I don't think you can whiplash between an entirely over-the-top tone and a fully serious tone in the same story elements... but I think you can have both elements in a story. Cucumber Quest had the heroes summon a Limbo Dimension to challenge the giant squid boss to a Limbo competition, but still manages to make you feel genuinely worried and sad when the main character and his sister find their relationship strained. But the world of Cucumber Quest doesn't "change tone" -- the characters are always themselves, whether the scene is funny or serious, and always react to this strange, goofy world in ways that make sense with their personalities, so we are able to invest in them and believe in them as real people and take their feelings seriously even when silly things are happening.
The Welcome to Night Vale podcast is another example of a story that manages to take its strangely over-the-top world seriously -- despite the local radio host cheerfully encouraging everyone to remember to enter the mandatory get-eaten-by-wolves lottery, we're still invested in said radio host's romantic troubles and worried about the town of Night Vale when it's overtaken by an evil corporation.

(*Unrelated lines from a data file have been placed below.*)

NaYLuHO4 [P21]
functional: ML-r2SCAN+U+rVV10
predicted min. direct gap: 4.6 eV

ThGe8Pb7O24 [C2/m]
functional: ML-GW (G0W0@r2SCAN)
predicted min. direct gap: 3.2 eV

Ca3YAlSb4 [C2/m]
functional: ML-r²SCAN
predicted min. direct gap: 0.4 eV

Cs3KRb2Cr3Se12 [R3m]
functional: ML-HSE06
predicted min. direct gap: 1.2 eV

BaSrNb10O20 [P-1]
functional: ML-r²SCAN
predicted min. direct gap: 0.3 eV

Rb2(AsO4)H [Pnnm]
functional: ML-r²SCAN
predicted min. direct gap: 4.6 eV

Y3RuO7 [Amm2]
functional: ML-r²SCAN
predicted min. direct gap: 1.3 eV

KCaInH6 [Cc]
functional: ML-HSE06
predicted min. direct gap: 4.0 eV

K2NaBeCoC7N8 [P21/c]
functional: ML-r²SCAN
predicted min. direct gap: 5.1 eV

Si3Sb2Te3 [Pmn21]
functional: ML-HSE06
predicted min. direct gap: 0.7 eV

LaGdSiO5 [C2/c]
functional: ML-r²SCAN
predicted min. direct gap: 4.8 eV

Ag2NbV2S6 [P-1]
functional: ML-r²SCAN
predicted min. direct gap: 0.3 eV

CsRbUSn2S6 [P1]
functional: ML-r²SCAN
predicted min. direct gap: 0.9 eV

InOF [P21]
functional: ML-HSE06
predicted min. direct gap: 3.0 eV

MgInAl2AsSe4 [P1]
functional: ML-HSE06
predicted min. direct gap: 2.7 eV

Sm3ReO8 [P21/c]
functional: ML-r²SCAN
remark: 4f levels left out
predicted min. direct gap: 2.1 eV

ZnSO4 [Cmcm]
functional: ML-HSE06
predicted min. direct gap: 6.3 eV

Cs2In3US6 [Fmmm]
functional: ML-HSE06
predicted min. direct gap: 1.7 eV

W7Se2Te28 [P1]
functional: ML-HSE06+D3
predicted min. direct gap: 0.9 eV

AuGaZrO4 [P31m]
functional: ML-HSE06
predicted min. direct gap: 2.4 eV

KRb2La3Hf2TiO12 [P2]
functional: ML-HSE06
predicted min. direct gap: 4.7 eV

Y2ZnPtO6 [C2/m]
functional: ML-HSE06
predicted min. direct gap: 3.7 eV

SrCu(SO4)2 [P-1]
functional: ML-r2SCAN+U
predicted min. direct gap: 2.4 eV

SrMgMoO5 [C2/m]
functional: ML-r²SCAN
predicted min. direct gap: 2.9 eV

LiCa2Be(B2O5)(BO3) [P21/c]
functional: ML-HSE06
predicted min. direct gap: 7.0 eV

K3Mg2SbO6 [C2/m]
functional: ML-r²SCAN
predicted min. direct gap: 4.1 eV

Ca(NH3)2Br2 [C2/m]
functional: ML-r2SCAN+rVV10
predicted min. direct gap: 5.0 eV

Ba2Sr2Ce4O13 [Pm]
functional: ML-HSE06
predicted min. direct gap: 4.0 eV

CaInFeWO7 [Imma]
functional: ML-GW (G0W0@r2SCAN)
predicted min. direct gap: 2.9 eV

NaLiLaYC4O12 [P222]
functional: ML-HSE06
predicted min. direct gap: 6.8 eV

MgNiSe2 [Pmm2]
functional: ML-HSE06
predicted min. direct gap: 1.9 eV

BaAg2Br4 [I-42d]
functional: ML-HSE06
predicted min. direct gap: 3.6 eV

The atrocities of Night Vale were always flippant and light-hearted and never felt dangerous to characters we cared about, while the atrocities of Strexcorp felt ominous and threatening towards characters that mattered to us, and so we accepted Strex as a genuine, serious threat.
On the other hand, I think it would've been very hard to get us to take Invader Zim seriously, because the characters are over-the-top; Zim's reaction to things is funny and absurd, and trying to get us to feel for him as a real person is gonna seem disingenuous. If you want to have troublesome students get dragged off in a straightjacket as a darkly funny moment, it's going to feel like a weird retcon if you then try to get us to see this same practice as serious and genuinely cruel. So, I'd say you can absolutely have both serious and over-the-top elements in a story, but you have to be thoughtful about which elements and how you use them.